Reading text
Give /cat/ a try using the following strings:

cat
catalog
copycat
scatter
the lazy cat.
CAT
cast

If all went well, the first five strings matched the regex, but the last two did not. CAT didn't match since it is uppercase, and cast didn't match because s isn't part of the pattern.

The fact that we use a fancy name like concatenation should give you a hint that more is going on here than meets the eye. The patterns we concatenated are simple; they each match a single, specific character. We aren't limited to these simple patterns though; in fact, you can concatenate any pattern to another to produce a larger regex. There are no practical limits to the number of concatenations you perform other than the physical limitations of your hardware.

This fundamental idea is one of the more important concepts behind regex; patterns are the building blocks of regex, not characters or strings. You can construct complex regex by concatenating a series of patterns, and you can analyze a complex regex by breaking it down into its component patterns.

In theory, your computer's capacity to handle large regex places some limitations on the size and complexity of your regex. In practice, though, your ability to understand and maintain your code places more severe restrictions on it. Your head will reach the breaking point long before your computer does. You'll sometimes hear regex called write-only expressions or line noise because it's easy to write an unreadable and unmaintainable mess. Use regex not because you can; use them because your code demands them. Often, a bit of refactoring will eliminate the need for a complex regex.

Alternation

In this section, we introduce alternation, a simple way to construct a regex that matches one of several sub-patterns. In its most basic form, you write two or more patterns separated by pipe (|) characters, and then surround the entire expression in parentheses. For example, try the regex /(cat|dog|rabbit)/ with the following strings:

The lazy cat.
The dog barks.
Down the rabbit hole.
The lazy cat, chased by the barking dog,
dives down the rabbit hole.
catalog
The Yellow Dog
My bearded dragon's name is Darwin

As with other patterns, case matters, so the Dog in The Yellow Dog is not matched.

As with concatenation, there are no built-in restrictions on alternation.

Even though parentheses and pipes are meta-characters that require escaping, we don't do that here. We aren't performing a literal match, but are instead using the "meta" meaning of those characters.

To see the difference, give the regex /\(cat\|dog\)/ a try with the following strings:

(cat|dog)
bird(cat|dog)zebra
cat
dog

You'll notice this time that we don't match either cat or dog; since we escaped everything, the regex matcher looks for literal instances of those characters and doesn't treat them as an alternation operation.

Control Character Escapes

Most modern computing languages use control character escapes in strings to represent characters that don't have a visual representation. For example, \n, \r, and \t are nearly universal ways to represent line feeds, carriage returns, and tabs, respectively. The Big Three support these escapes, as do all regex engines. For example:

text = "1 2 3 \t 4 5 6"
puts "has tab" if text.match(/\t/)
let text = "1 2 3 \t 4 5 6";
if (text.match(/\t/)) {
  console.log("has tab");
}
import re

text = "1 2 3 \t 4 5 6"

Task to complete
According to the regex text above, what two things are regex sometimes called because it's easy to write an unreadable mess?

Dataset extract

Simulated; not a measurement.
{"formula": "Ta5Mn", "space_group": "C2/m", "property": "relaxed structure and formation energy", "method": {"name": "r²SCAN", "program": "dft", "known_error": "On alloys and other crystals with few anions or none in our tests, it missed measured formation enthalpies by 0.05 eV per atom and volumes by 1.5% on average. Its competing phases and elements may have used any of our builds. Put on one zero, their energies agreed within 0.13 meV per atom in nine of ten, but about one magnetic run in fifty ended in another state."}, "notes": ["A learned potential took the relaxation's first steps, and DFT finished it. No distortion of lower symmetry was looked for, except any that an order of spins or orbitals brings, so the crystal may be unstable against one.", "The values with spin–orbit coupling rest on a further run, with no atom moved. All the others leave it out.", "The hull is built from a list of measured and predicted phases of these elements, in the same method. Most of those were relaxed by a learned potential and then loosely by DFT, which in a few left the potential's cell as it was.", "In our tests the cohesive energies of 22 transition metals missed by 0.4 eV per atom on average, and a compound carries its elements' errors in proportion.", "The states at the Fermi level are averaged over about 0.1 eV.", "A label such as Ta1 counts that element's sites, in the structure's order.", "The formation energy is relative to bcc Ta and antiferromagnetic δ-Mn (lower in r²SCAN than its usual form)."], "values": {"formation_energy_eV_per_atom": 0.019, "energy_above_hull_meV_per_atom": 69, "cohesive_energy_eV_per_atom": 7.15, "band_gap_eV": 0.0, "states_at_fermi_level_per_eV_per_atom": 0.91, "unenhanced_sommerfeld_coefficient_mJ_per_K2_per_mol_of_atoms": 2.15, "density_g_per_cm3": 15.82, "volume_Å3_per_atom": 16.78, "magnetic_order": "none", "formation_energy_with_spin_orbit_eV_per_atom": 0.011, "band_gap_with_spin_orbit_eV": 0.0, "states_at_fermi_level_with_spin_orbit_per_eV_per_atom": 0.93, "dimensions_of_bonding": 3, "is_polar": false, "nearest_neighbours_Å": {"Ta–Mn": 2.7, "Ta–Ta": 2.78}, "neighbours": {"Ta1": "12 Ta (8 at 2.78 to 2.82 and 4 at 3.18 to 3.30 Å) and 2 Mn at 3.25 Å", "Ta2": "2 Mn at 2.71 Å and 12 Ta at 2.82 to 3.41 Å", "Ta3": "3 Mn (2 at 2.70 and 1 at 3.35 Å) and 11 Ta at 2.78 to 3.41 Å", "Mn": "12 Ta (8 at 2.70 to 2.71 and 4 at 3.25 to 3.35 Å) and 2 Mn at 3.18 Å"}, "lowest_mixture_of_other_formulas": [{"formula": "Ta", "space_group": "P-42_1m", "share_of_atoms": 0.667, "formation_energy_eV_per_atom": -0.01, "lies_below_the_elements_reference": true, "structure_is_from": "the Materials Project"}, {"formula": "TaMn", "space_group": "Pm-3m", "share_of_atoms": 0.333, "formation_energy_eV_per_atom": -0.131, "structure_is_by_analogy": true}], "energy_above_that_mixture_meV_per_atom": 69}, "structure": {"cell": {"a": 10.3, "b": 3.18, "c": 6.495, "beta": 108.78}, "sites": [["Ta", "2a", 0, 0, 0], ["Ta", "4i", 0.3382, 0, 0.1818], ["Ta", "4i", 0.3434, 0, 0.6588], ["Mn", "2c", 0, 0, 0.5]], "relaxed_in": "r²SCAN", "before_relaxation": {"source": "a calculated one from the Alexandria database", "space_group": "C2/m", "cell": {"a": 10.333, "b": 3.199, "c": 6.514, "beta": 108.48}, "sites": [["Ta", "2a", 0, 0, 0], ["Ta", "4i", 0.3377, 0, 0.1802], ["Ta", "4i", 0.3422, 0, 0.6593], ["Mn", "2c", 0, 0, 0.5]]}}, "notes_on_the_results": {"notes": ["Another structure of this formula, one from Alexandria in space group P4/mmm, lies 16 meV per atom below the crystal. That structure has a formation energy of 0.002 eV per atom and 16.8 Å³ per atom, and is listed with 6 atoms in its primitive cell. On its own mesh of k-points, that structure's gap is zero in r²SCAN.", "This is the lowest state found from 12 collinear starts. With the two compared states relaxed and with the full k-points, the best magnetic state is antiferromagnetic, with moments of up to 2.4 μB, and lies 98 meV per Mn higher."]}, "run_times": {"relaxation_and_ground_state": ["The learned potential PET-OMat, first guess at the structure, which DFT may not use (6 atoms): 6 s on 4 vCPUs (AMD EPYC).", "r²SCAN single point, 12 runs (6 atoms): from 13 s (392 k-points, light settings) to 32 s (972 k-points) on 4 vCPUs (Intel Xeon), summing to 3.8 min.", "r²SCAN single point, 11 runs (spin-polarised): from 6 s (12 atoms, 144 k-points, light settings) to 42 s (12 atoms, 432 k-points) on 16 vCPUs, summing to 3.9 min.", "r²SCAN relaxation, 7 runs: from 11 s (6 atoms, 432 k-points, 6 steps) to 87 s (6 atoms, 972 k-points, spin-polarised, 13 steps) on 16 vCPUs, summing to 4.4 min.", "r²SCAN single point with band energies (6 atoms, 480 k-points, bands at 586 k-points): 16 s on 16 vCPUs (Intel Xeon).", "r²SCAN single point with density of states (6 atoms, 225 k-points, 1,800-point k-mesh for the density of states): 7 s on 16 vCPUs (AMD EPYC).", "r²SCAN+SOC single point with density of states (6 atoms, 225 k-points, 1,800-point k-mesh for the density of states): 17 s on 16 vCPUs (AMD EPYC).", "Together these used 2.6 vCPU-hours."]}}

Written response
Write-only expressions and line noise.